Valk finds a kindred spirit in Mab, who explains that she (and the Skulls) are motived by revenge against the robots. Although he’s careful not to disabuse her of her belief that Bastard John and Princess were assassinated by the robots for planning to fight them. Finbar discusses the Mind Digitiser device they’ve got information on with Frost and Mab, though Mab takes the view that it needs to be proven before she’ll really care, and tells Finbar she’ll send one of her people (a riggen called Patch) to take a look. Mab and Valk return to getting hammered, and Finbar and Frost discuss the matter more while they do.
For the next couple of weeks, things are comfortable but tense on the station – Romanov has assigned the three a luxury suite near his own offices, but the rest of the base is suffering shortages from having to suddenly accomodate the Skulls and their ships. The tension this causes isn’t helped by the Skulls being general piratical party animals compared to the UPR’s more ‘settled life’ attitudes. Valk decides the best way to remedy this is to open up the party’s suite to the Skulls leaders, turning it into a 24-hour party zone. He gets closer to Mab as a result, and learns of her disgust at Romanov’s son Gregor, who’s being a ‘slimey wanker’.
Valk goes to investigate Gregor (finding out that he is indeed a slimey wanker), but Frost and Finbar find themselves in an unexpected confrontation when confronted by a man with a heavy Fallout accent who’s holding The Package hostage. Whoever he is, he’s barely had time to utter his threat when Frost puts a bullet into his head. Fibar explains that The Package is a nuke that he ‘aquired’ from Romanov’s backers, and that it’s probably best to keep this quiet. Frost agrees, and they dispose of the would-be kidnapper’s body.

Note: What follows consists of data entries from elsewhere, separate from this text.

Relaxed structures: I41/a CaMoO4(001) on Cmcm Ca3VN3(100)

2 cells of CaMoO4(001) on 1 of Ca3VN3(100), with [100] along [001]; the film is strained by −1.0% and −3.1% in the plane and +1.9% along its normal. The learned potential PET-MAD placed the film on the substrate, for up to three pairs of terminations. DFT then relaxed up to 6 Å on each side of the interface, with the rest of the substrate held and the rest of the film rigid, and the same atoms of each slab alone.

The interface (50 Ca, 14 Mo, 36 N, 56 O and 12 V atoms), relaxed in r2SCAN+rVV10:
168
Lattice="5.0464 0 0 0 10.3174 0 0 0 60.48" pbc="T T F"
Ca 3.779 1.052 7.304
Ca 1.253 9.262 7.307
N 1.248 1.168 7.589
N 3.774 9.152 7.595
V 1.262 2.07 9.122
V 3.784 8.243 9.123
N 1.251 3.869 9.212
Ca 3.778 4.103 9.22
Ca 1.256 6.209 9.21
N 3.774 6.444 9.206
N 1.257 1.303 10.765
N 3.781 9.006 10.769
Ca 3.783 1.162 10.927
Ca 1.259 9.144 10.929
Ca 1.256 3.953 11.574
Ca 3.779 6.368 11.574
N 3.777 3.891 11.72
N 1.251 6.432 11.718
Ca 1.262 1.119 13.345
N 3.785 1.311 13.345
V 3.785 3.124 13.345
V 1.262 7.194 13.345
N 1.262 9.007 13.345
Ca 3.785 9.199 13.345
N 3.785 3.875 14.988
N 1.262 6.442 14.988
Ca 1.262 3.966 15.161
Ca 3.785 6.351 15.161
Ca 3.785 1.192 15.777
Ca 1.262 9.125 15.777
N 1.262 1.284 15.95
N 3.785 9.034 15.95
V 1.262 2.035 17.593
N 1.262 3.848 17.593
Ca 3.785 4.04 17.593
Ca 1.262 6.277 17.593
N 3.785 6.47 17.593
V 3.785 8.282 17.593
N 1.262 1.284 19.236
N 3.785 9.034 19.236
Ca 3.785 1.192 19.408
Ca 1.262 9.125 19.408
Ca 1.262 3.966 20.025
Ca 3.785 6.351 20.025
N 3.785 3.875 20.197
N 1.262 6.442 20.197
Ca 1.262 1.119 21.841
N 3.785 1.311 21.841
V 3.785 3.124 21.841
V 1.262 7.194 21.841
N 1.262 9.007 21.841
Ca 3.785 9.199 21.841
N 3.785 3.875 23.484
N 1.262 6.442 23.484
Ca 1.262 3.966 23.656
Ca 3.785 6.351 23.656
Ca 3.785 1.192 24.273
Ca 1.262 9.125 24.273
N 1.262 1.284 24.445
N 3.785 9.034 24.445
V 1.262 2.035 26.088
N 1.262 3.848 26.088
Ca 3.785 4.04 26.088
Ca 1.262 6.277 26.088
N 3.785 6.47 26.088
V 3.785 8.282 26.088
N 1.247 1.296 27.732
N 3.773 9.067 27.705
Ca 1.252 9.148 27.833
Ca 3.773 1.245 27.922
Ca 3.806 6.306 28.492
N 1.281 6.487 28.489
Ca 1.248 3.982 28.613
N 3.772 3.826 28.857
V 1.275 7.153 30.151
N 1.184 8.972 30.232
Ca 3.774 9.206 30.213
N 3.748 1.225 30.303
Ca 1.232 0.981 30.352
V 3.736 2.998 30.482
N 0.932 6.036 31.43
N 3.701 3.755 32.132
Ca 3.682 6.057 32.107
Ca 1.191 3.938 32.289
O 0.451 2.148 33.857
O 2.559 0.278 33.955
O 2.171 5.396 33.993
O 4.823 7.014 34.022
Ca 3.741 3.617 34.78
Mo 1.377 1.11 34.947
Ca 3.724 8.852 35.022
Mo 1.044 6.289 35.059
O 0.372 10.165 35.721
O 1.989 7.625 35.791
O 0.243 4.927 35.906
O 2.215 2.338 35.952
O 4.652 2.332 36.717
O 2.806 5.068 36.751
O 4.581 7.474 36.762
O 2.893 10.165 36.777
Mo 3.737 1.146 37.687
Mo 3.703 6.243 37.736
Ca 1.203 3.681 37.758
Ca 1.195 8.865 37.755
O 4.967 0.336 38.672
O 2.526 1.931 38.712
O 4.936 5.452 38.728
O 2.482 7.082 38.702
O 4.973 2.925 39.637
O 2.476 4.474 39.639
O 4.973 8.084 39.637
O 2.476 9.633 39.639
Ca 1.2 1.119 40.613
Mo 3.724 3.698 40.628
Ca 1.2 6.278 40.613
Mo 3.724 8.857 40.628
O 2.928 2.443 41.598
O 4.526 4.947 41.603
O 2.928 7.602 41.598
O 4.526 10.105 41.603
O 0.403 2.446 42.508
O 2.004 4.947 42.505
O 0.403 7.604 42.508
O 2.004 10.106 42.505
Ca 3.724 1.119 43.494
Mo 1.2 3.7 43.479
Ca 3.724 6.278 43.494
Mo 1.2 8.858 43.479
O 2.447 2.922 44.471
O 5 4.475 44.471
O 2.447 8.081 44.471
O 5 9.634 44.471
O 2.45 0.346 45.396
O 4.999 1.895 45.397
O 2.45 5.504 45.396
O 4.999 7.054 45.397
Mo 1.201 1.119 46.387
Ca 3.723 3.698 46.372
Mo 1.201 6.277 46.387
Ca 3.723 8.857 46.372
O 2.003 2.367 47.362
O 0.405 5.022 47.357
O 2.003 7.526 47.362
O 0.405 10.181 47.357
O 4.527 2.373 48.285
O 2.924 5.022 48.287
O 4.527 7.532 48.285
O 2.924 10.18 48.287
Mo 3.723 1.12 49.247
Mo 3.723 6.279 49.247
Ca 1.199 3.697 49.279
Ca 1.199 8.856 49.279
O 4.959 0.295 50.215
O 2.489 1.945 50.219
O 4.959 5.453 50.215
O 2.489 7.104 50.219
O 4.99 2.835 51.2
O 2.458 4.562 51.192
O 4.99 7.994 51.2
O 2.458 9.721 51.192
Ca 1.199 1.117 52.065
Mo 3.721 3.698 52.126
Ca 1.199 6.276 52.065
Mo 3.721 8.857 52.126
O 2.859 2.523 53.099
O 4.578 4.877 53.098
O 2.859 7.682 53.099
O 4.578 10.035 53.098

The strained slab of I41/a CaMoO4(001) alone (14 Ca, 14 Mo and 56 O atoms), relaxed in r2SCAN+rVV10:
84
Lattice="5.0464 0 0 0 10.3174 0 0 0 33.6" pbc="T T F"
O 2.342 0.263 7.223
O 0.051 2.001 7.223
O 2.342 5.421 7.223
O 0.05 7.159 7.223
Mo 1.196 1.132 8.219
Ca 3.72 3.711 8.23
Mo 1.196 6.29 8.218
Ca 3.72 8.87 8.23
O 2.077 2.407 9.134
O 0.316 5.015 9.133
O 2.077 7.565 9.133
O 0.316 10.174 9.134
O 4.562 2.386 10.062
O 2.878 5.035 10.062
O 4.562 7.545 10.062
O 2.878 10.194 10.062
Mo 3.721 1.131 11.002
Ca 1.198 3.71 11.031
Mo 3.721 6.289 11.002
Ca 1.198 8.869 11.031
O 4.948 0.34 11.999
O 2.493 1.921 11.999
O 4.948 5.498 11.999
O 2.493 7.079 11.999
O 4.97 2.934 12.938
O 2.473 4.484 12.94
O 4.97 8.093 12.938
O 2.473 9.643 12.94
Ca 1.196 1.129 13.914
Mo 3.721 3.708 13.929
Ca 1.196 6.287 13.914
Mo 3.721 8.866 13.929
O 2.925 2.453 14.899
O 4.523 4.956 14.904
O 2.925 7.611 14.899
O 4.523 10.115 14.904
O 0.4 2.455 15.809
O 2 4.957 15.806
O 0.4 7.614 15.809
O 2 10.115 15.806
Ca 3.721 1.129 16.795
Mo 1.197 3.709 16.781
Ca 3.721 6.287 16.795
Mo 1.197 8.868 16.781
O 2.444 2.932 17.772
O 4.996 4.485 17.772
O 2.444 8.091 17.772
O 4.996 9.643 17.772
O 2.446 0.355 18.697
O 4.996 1.905 18.699
O 2.446 5.514 18.697
O 4.996 7.063 18.699
Mo 1.198 1.128 19.688
Ca 3.72 3.708 19.673
Mo 1.198 6.287 19.688
Ca 3.72 8.867 19.673
O 2 2.377 20.663
O 0.401 5.032 20.658
O 2 7.535 20.663
O 0.401 10.191 20.658
O 4.524 2.383 21.586
O 2.921 5.031 21.588
O 4.524 7.541 21.586
O 2.921 10.19 21.588
Mo 3.72 1.13 22.548
Mo 3.72 6.289 22.548
Ca 1.196 3.707 22.581
Ca 1.196 8.866 22.581
O 4.955 0.304 23.517
O 2.486 1.955 23.52
O 4.955 5.463 23.517
O 2.486 7.113 23.52
O 4.987 2.845 24.501
O 2.454 4.572 24.493
O 4.987 8.003 24.501
O 2.454 9.731 24.493
Ca 1.196 1.127 25.366
Mo 3.718 3.708 25.427
Ca 1.196 6.285 25.366
Mo 3.718 8.866 25.427
O 2.856 2.532 26.401
O 4.575 4.886 26.399
O 2.856 7.691 26.401
O 4.575 10.045 26.399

Back at their suite, Valk has developed a personal dislike for Gregor, which is only exaccerbated when Mab arrives with a black eye. Despite her assurance that ‘he just copped a feel, she knocked him out, it’s all good’, he decides to enlist Finbar and look for anything incriminating in Gregor’s room. Finbar makes the security look like a joke, and they rifle Gregor’s stuff, finding that aside from his obvious habit of taking the best of the station for himself, he’s also made a dart board out of some very bad love poetry that seems to have been returned with ‘WANKER’ scrawled across it.
Frost, acting as lookout, discovers Gregor in Romanov’s map room, working on his ‘secret genius plan’ that she’ll ‘find out soon’. Satisfied that Gregor actually seems to be doing something useful (and isn’t about to discover the others in his room), she leaves him to his devices.
Gregor seems to have been telling the truth about planning something, because the party receive invitations to a strategy meeting in the morning with Romanov, his son, and them. Valk schemes to challenge Gregor to a rap battle, planning to use his bad poetry against him with Mab as bait, but decides to wait until after the meeting.
The meeting starts, with Gregor being the only one to arrive (fashionably) late. With much bluster, he unveils his great plan – to destroy the jump gate between the Contested Grounds and Fallout, which he believes will force Fallout to commit all their forces to attacking the robots in Burackkas (their only other jump gate connection). Finbar makes a rather effective barb based on Gregor’s love poetry, leaving him spluttering and angry.
And then there’s an explosion. The lights go out, and everyone hits the deck.
Frost just joined this session, and a lot of the plot was based on an experiment in trying to meld her character generation into the natural plot. I don’t think it worked as well as I’d hoped, but it wasn’t a horrible failure. Not something I’d do again, though.